Custom Search

Friday, July 24, 2009

How Will It All Work Out When Rates Rise?

[ HT TwoPintWitty ]

"This line jumped out as one that can't possibly be correct, and if it is.wow. The fact that family borrowing continued to increase at its historic pace of about 8 per cent a quarter reflects an increase in home buying - purchases that were encouraged by mortgage rates that fell to record lows as the Bank of Canada dropped its benchmark lending rate to an unprecedented 0.25 per cent and set up emergency cash auctions to ensure banks had access to enough money to continue lending.

8 percent a QUARTER? 8 percent a year in increased borrowing isn't sustainable. Wages have been increasing by what? Like 2-3% on avg?"

FN: How exactly is the BOC going to raise rates from 0.25 to a more normal level of NOT ZERO without making all these new mortgages instantly unaffordable? All the poor bastards buying houses with 1.75% variable rates would ingloriously implode at even just 3.50%... as that would double their mortgage payments overnight. When, NOT IF, inflation finally does rear its ugly head these rates could easily TRIPLE to a whopping 5.25%. The effect on house prices will be disastrous. Historically 5.25% is actually ridiculously low. Something between 7% and 9% isn't even astronomical if there are inflation pressures.

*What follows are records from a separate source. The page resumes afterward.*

Machine-learning estimates for possibly hypothetical materials (not simulated directly)

the BeS(111)B/ZrSe3(001) interface, lattice match 2 was studied in ML-r2SCAN+rVV10 with HSE06 band edges, where its ΔEv (BeS relative to ZrSe3) equals -0.06 eV.
Within ML-rev-vdW-DF2, Hf3H2S2 (I-4m2) is found to have a predicted band gap Eg of 0.00 eV.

A fitted model's guesses for materials that may not exist

We ran ML-r2SCAN on Mg dissolved in W at 700 K and found that its Gibbs energy of GB segregation is -0.75 eV. We ran ML-r2SCAN on Re dissolved in Ta at 500 K and found that its Gibbs energy of GB segregation is -0.16 eV. We ran ML-r2SCAN on Bi in Cu at 500 K and found that its Gibbs energy of GB segregation is -1.04 eV. When Mo in Al at 850 K is calculated with ML-r2SCAN, the Gibbs energy of GB segregation is -0.33 eV. We ran ML-r2SCAN on Zr dissolved in Ag at 900 K and found that its Gibbs energy of GB segregation is -0.12 eV. We ran ML-r2SCAN on Mn dissolved in Ag at 800 K and found that its Gibbs energy of GB segregation is -0.01 eV. We ran ML-r2SCAN on K dissolved in Ni at 450 K and found that its Gibbs energy of GB segregation is -2.03 eV. When Tc dissolved in W at 450 K is calculated with ML-r2SCAN, the Gibbs energy of GB segregation is -0.67 eV. We ran ML-r2SCAN on Tl in Cu at 400 K and found that its Gibbs energy of GB segregation is -0.77 eV. When Te dissolved in Ir at 900 K is calculated with ML-r2SCAN, the Gibbs energy of GB segregation is -1.29 eV. When V dissolved in Ru at 700 K is calculated with ML-r2SCAN, the Gibbs energy of GB segregation is -0.18 eV. When Hf dissolved in Rh at 850 K is calculated with ML-r2SCAN, the Gibbs energy of GB segregation is -0.33 eV. When In dissolved in Ag at 550 K is calculated with ML-r2SCAN, the Gibbs energy of GB segregation is -0.13 eV. When Cr in W at 750 K is calculated with ML-r2SCAN, the Gibbs energy of GB segregation is -0.59 eV. When B dissolved in Ru at 600 K is calculated with ML-r2SCAN, the Gibbs energy of GB segregation is -1.66 eV. We ran ML-r2SCAN on In dissolved in Ag at 650 K and found that its Gibbs energy of GB segregation is -0.12 eV. When Bi dissolved in Cu at 400 K is calculated with ML-r2SCAN, the Gibbs energy of GB segregation is -1.05 eV. When Be dissolved in Cu at 500 K is calculated with ML-r2SCAN, the Gibbs energy of GB segregation is -0.41 eV. We ran ML-r2SCAN on Nb dissolved in Al at 900 K and found that its Gibbs energy of GB segregation is -0.36 eV. We ran ML-r2SCAN on Co dissolved in Mo at 500 K and found that its Gibbs energy of GB segregation is -1.07 eV. We ran ML-r2SCAN on Sr dissolved in Mo at 650 K and found that its Gibbs energy of GB segregation is -2.23 eV. When C dissolved in Co at 450 K is calculated with ML-r2SCAN, the Gibbs energy of GB segregation is -0.69 eV. We ran ML-r2SCAN on Sn in W at 400 K and found that its Gibbs energy of GB segregation is -1.54 eV. We ran ML-r2SCAN on Au dissolved in Ti at 500 K and found that its Gibbs energy of GB segregation is -0.34 eV.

In4Ir5Sn in #123 was studied in ML-r²SCAN, where its colour CIELAB (L*) equals 74.5.

Within ML-r²SCAN, V3Co3Ga2 in #224 is found to have a colour CIELAB (L*) of 81.3.

Pr2Pt2In in #127 was studied in ML-r²SCAN, where its colour CIELAB (L*) equals 74.2.

La6Zn4P8Pt3Rh in #166 was studied in ML-r²SCAN, where its colour CIELAB (L*) equals 68.7.

Li2TaO3 in #139 was studied in ML-r²SCAN, where its colour CIELAB (L*) equals 66.5.

Within ML-r²SCAN, RhMo2Ga8 in #12 is found to have a colour CIELAB (L*) of 75.2.

Ca6ZnIn17Pd3 in #123 was studied in ML-r²SCAN, where its colour CIELAB (L*) equals 87.9.

Within ML-r²SCAN, Sc4As2SeO in #10 is found to have a colour CIELAB (L*) of 61.5.

Within ML-r²SCAN, LaNbGe in Pnma is found to have a colour CIELAB (L*) of 76.6.

Within ML-r²SCAN, Mg2ZnSi2Mo in #139 is found to have a colour CIELAB (L*) of 73.6.

Sr3Mg2Al12Ga4 in #65 was studied in ML-r²SCAN, where its colour CIELAB (L*) equals 85.5.

Within ML-r²SCAN, ZrNiZn4 in #51 is found to have a colour CIELAB (L*) of 78.0.

Within ML-r²SCAN, Al8GaSbRh10 in #70 is found to have a colour CIELAB (L*) of 72.4.

Within ML-r²SCAN, Y2La5InGe2 in #127 is found to have a colour CIELAB (L*) of 77.6.

Ba6NiGe2 in #162 was studied in ML-r²SCAN+rVV10, where its colour CIELAB (L*) equals 69.9.

Within ML-r²SCAN, BaSc2YIr in #123 is found to have a colour CIELAB (L*) of 74.9.

Within ML-r²SCAN+rVV10, Ba2InScN in P21/m is found to have a colour CIELAB (L*) of 67.6.

Within ML-r²SCAN, TiCu2Au in Fm-3m is found to have a colour CIELAB (L*) of 73.3.

Within ML-r²SCAN, Y3Sc2Si3Pd4 in P-1 is found to have a colour CIELAB (L*) of 74.4.

Within ML-r²SCAN, FeSi4 in #87 is found to have a colour CIELAB (L*) of 77.1.

Ti3Rh2Ru in P4/mmm was studied in ML-r²SCAN, where its colour CIELAB (L*) equals 75.1.

Ag2Cu9Ga in #123 was studied in ML-r²SCAN, where its colour CIELAB (L*) equals 86.9.

Within ML-r²SCAN, Ni3Ir2B2 in #12 is found to have a colour CIELAB (L*) of 80.9.

Within ML-r²SCAN, Sm2MoAuC in P2/m is found to have a colour CIELAB (L*) of 75.4.

BaCu3Si3 in #59 was studied in ML-r²SCAN, where its colour CIELAB (L*) equals 78.3.

Within ML-r²SCAN, Ca2PdV in #38 is found to have a colour CIELAB (L*) of 77.8.

Within ML-r²SCAN, NaTa4O8 in #8 is found to have a colour CIELAB (L*) of 53.7.

Within ML-r²SCAN, La8Pt2In in #12 is found to have a colour CIELAB (L*) of 84.2.

Ba7TeSe5 in #63 was studied in ML-r²SCAN+rVV10, where its colour CIELAB (L*) equals 42.2.

Within ML-r²SCAN, Zr3Ti4Al13 in #123 is found to have a colour CIELAB (L*) of 78.0.

Y5VGa2CuIr3 in #194 was studied in ML-r²SCAN, where its colour CIELAB (L*) equals 75.9.

HfV2Ge2 in #139 was studied in ML-r²SCAN, where its colour CIELAB (L*) equals 77.5.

Properties predicted by machine learning for possibly hypothetical materials (not simulated directly)

Crystal & Symmetry & System & Theory & Remark & Result \\
\hline
amorphous Si81Sr19 oxynitride with 29% N & - & - & ML-r2SCAN with HSE06's shift & a learned potential made the glass; this method failed a lab check & predicted Tauc-plot optical bandgap 5.38 eV \\
SrGa₂O₄ & P2₁/c & Cl_O defect, at the allowed chemical potentials that minimize its formation energy & ML-r2SCAN with HSE06 band edges & further charges may be stable & defect formation enthalpy with the Fermi energy at midgap 0.70 eV \\
CdTe (110) (F-43m)/In₄Sn₃O₁₂ (01-1) (P-1) interface & - & - & ML-r2SCAN+rVV10 & this method failed a lab check & work of separation 0.66 J m-2 \\
PdGa₃Sn₆ & P3m1 & - & ML-r2SCAN meta-GGA & - & shear modulus G 17.1 GPa \\
crystalline Pt3ZrC4 on amorphous HfO2 & - & - & ML-r2SCAN meta-GGA & a learned potential made the glass & work of separation W_sep without relaxation 2.08 J m-2 \\
Te & R-3m & dilute V solute & ML-r2SCAN+rVV10 & - & solution enthalpy referenced to the pure solute element -0.70 eV \\
Ni₅ZnSe & P4/mmm & - & ML-r2SCAN meta-GGA & - & ρ(300 K) 28.0 micro-ohm cm \\
Sn₂O(CN₂) & Pccn & Vac_Sn defect & ML-HSE06 hybrid DFT & further charges may be stable & (0/-1) level relative to the valence band maximum 0.00 eV \\
BeZr2O5 & P21/c & - & ML-r2SCAN meta-GGA & - & formation energy per atom -3.47 eV atom⁻¹ \\
Rb3AuSe2 & R-3c & - & ML-r2SCAN meta-GGA & without LO-TO splitting & highest Γ-point phonon frequency 231 cm-1 \\
Ba3Rh on amorphous Al2O3 & - & - & ML-r2SCAN meta-GGA & a learned potential made the glass; this method failed a lab check & effective metal work function 3.24 eV \\
Ca₇SnGe₈Te₁₆ & P4/mmm & - & ML-r2SCAN+rVV10 & - & lattice contribution to the thermal conductivity at 300 K (directional average, single isotope per element, r2SCAN + BTE) 1.41 W/m·K \\
MgF₂ (110)/Sr (001) interface & - & - & ML-r2SCAN+rVV10 with HSE06 band edges & - & E_c − E_F at the interface 1.31 eV \\
H-terminated diamond (111)–Pd interface & - & - & ML-r2SCAN meta-GGA & - & energy per unit interface area 0.48 J m-2 \\
Li2FeO2 & Immm & - & ML-r2SCAN and HSE06 & - & low-frequency dielectric constant 8.8 \\
CdSe/Mg₀.₈₁₂₅Zn₀.₁₈₇₅Te (substrate: CdTe(001)) & - & - & ML-HSE06 with spin–orbit coupling & this method failed a lab check & conduction band offset E_c(Zn₀.₁₈₇₅Mg₀.₈₁₂₅Te) − E_c(CdSe) 1.52 eV \\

The recession is over. Cue the painful recovery: "The recession is over, but not the pain.

Canada's central bank predicted Thursday that the economy would expand this quarter, suggesting the economic contraction lasted for about nine months, considerably shorter than the previous two recessions in the early 1990s and the early 1980s.

The Bank of Canada's reassessment of the state of the economy is perhaps the clearest signal yet that the worst of the recession is over."